▸ Description of the task
Do these statements agree with the forum thread on searching academic PDFs? Answer yes or no for each and quote the words that decide it.
1. The command p searches over all the pages of each PDF.
2. The first page of each PDF is extracted with pdftotext.
3. The workflow takes care of generating clean bibtex files.

I use a little script [1] and a passive approach to quickly find a PDF I am looking for among a few thousands of academic PDF. The workflow (illustrated in the GIF [2]):
- as I read new PDFs in the browser, the PDFs are passively downloaded typically in a Downloads/ folder.
- This results in thousands in papers lying in Downloads/ or elsewhere.
- The command p from the script [1] let me instantaneously fuzzy-search over the first page of each pdf (The first page of each pdf is extracted using pdftotext, but cached so it's fast). The first page of academic PDFs usually contains title, abstract, author names, institutions, keywords of the paper; so typing any combination of those will quickly find the pdf.
What is particularly convenient is that no time is spent trying to organize the papers into folders, or importing them into software such as zotero. The papers are passively downloaded, and if I remember ever downloading a paper, it's one fuzzy-search away. Of course it does not solve the problem of generating clean bibtex files.
I love the passive nature of your workflow. I’ve always thought that, as soon as I had consumed (read, viewed, heard) some content (text, audio, video) it would be nice to have a “shadow copy” of it stored in a personal, private knowledgebase, with a simple keyword or more complex semantic search on top.
Basically, a personal search engine with a passively gathered corpus of my experienced content - maybe even filtered at times as in your case where you limited it to academic PDFs (to keep the knowledgebase focused). Kind of like an extension of our human memory.
Consume -> add as extension of knowledgebase -> recall.
Thank you for sharing your workflow - simple and ingenious!
Have you had any issues or thoughts for future enhancements? I can think of a number of other helpful things you could do with the corpus you’ve built, for yourself.
It is not limited to academic PDFs, although I mostly use the script to find those. When typing academic keywords (author names, scientific jargon, etc), the personal PDF that also lie in ~/Downloads/ are filtered out.

▸ Record excerpts
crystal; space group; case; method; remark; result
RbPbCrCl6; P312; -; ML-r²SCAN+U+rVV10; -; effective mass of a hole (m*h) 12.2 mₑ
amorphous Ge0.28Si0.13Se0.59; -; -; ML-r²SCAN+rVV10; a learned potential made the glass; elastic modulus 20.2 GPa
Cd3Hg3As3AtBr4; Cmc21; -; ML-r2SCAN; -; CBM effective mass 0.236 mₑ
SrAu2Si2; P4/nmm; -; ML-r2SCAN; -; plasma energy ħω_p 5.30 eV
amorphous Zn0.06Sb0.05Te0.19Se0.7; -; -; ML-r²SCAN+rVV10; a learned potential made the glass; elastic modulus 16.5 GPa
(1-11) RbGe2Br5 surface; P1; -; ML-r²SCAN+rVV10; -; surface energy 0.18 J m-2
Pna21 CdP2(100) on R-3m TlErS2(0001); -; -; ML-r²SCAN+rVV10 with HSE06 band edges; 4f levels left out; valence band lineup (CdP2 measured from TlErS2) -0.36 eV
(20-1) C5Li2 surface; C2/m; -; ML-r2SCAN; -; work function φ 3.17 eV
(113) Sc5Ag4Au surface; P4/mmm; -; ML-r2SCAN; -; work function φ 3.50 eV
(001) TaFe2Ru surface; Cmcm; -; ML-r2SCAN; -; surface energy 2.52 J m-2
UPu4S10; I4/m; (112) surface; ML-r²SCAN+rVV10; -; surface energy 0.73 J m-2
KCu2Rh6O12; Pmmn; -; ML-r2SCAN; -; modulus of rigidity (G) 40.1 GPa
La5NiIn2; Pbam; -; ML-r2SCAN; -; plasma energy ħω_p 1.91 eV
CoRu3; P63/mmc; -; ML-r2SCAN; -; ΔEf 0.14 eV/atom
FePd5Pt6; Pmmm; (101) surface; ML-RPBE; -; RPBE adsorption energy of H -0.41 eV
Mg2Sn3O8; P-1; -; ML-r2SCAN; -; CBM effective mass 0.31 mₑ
--
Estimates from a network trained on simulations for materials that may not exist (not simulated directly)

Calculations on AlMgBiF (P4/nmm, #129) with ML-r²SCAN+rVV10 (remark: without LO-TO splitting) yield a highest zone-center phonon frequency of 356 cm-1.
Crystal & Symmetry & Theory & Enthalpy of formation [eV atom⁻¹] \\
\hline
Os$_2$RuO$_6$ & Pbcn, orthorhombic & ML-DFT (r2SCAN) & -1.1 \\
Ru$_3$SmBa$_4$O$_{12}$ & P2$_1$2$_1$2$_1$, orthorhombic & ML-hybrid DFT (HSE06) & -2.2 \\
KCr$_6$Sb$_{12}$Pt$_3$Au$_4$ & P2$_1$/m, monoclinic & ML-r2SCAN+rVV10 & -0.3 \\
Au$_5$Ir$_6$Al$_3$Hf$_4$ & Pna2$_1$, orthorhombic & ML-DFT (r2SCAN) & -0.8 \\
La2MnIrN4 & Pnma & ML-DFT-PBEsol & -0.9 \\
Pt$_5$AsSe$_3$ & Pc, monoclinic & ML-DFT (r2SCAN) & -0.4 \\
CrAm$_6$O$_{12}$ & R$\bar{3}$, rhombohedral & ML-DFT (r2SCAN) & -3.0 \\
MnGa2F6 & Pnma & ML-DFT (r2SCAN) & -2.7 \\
==
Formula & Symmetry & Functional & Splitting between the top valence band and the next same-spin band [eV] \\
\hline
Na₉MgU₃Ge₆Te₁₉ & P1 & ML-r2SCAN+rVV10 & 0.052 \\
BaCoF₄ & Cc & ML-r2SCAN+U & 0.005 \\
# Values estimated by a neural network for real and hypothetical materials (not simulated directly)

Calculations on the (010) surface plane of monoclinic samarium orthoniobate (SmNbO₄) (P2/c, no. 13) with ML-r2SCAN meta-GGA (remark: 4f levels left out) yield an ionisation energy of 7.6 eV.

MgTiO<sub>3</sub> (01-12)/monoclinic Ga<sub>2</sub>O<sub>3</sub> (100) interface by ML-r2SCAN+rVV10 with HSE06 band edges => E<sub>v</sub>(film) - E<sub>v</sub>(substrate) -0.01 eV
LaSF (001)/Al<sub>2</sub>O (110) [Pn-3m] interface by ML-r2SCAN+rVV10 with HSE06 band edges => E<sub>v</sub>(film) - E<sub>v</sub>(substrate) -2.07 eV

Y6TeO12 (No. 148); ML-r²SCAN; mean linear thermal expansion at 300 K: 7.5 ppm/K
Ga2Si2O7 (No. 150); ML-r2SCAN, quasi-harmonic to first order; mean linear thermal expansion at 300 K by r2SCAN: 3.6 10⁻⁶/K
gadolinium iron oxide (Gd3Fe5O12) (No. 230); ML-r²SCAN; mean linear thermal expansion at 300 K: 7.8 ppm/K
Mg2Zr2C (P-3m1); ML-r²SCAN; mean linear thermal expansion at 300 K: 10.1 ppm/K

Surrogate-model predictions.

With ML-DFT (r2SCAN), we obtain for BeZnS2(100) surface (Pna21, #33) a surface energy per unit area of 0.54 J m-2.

▸ Answer space
1. No: "fuzzy-search over the first page of each pdf".
2. Yes: "The first page of each pdf is extracted using pdftotext".
3. No: "it does not solve the problem of generating clean bibtex files".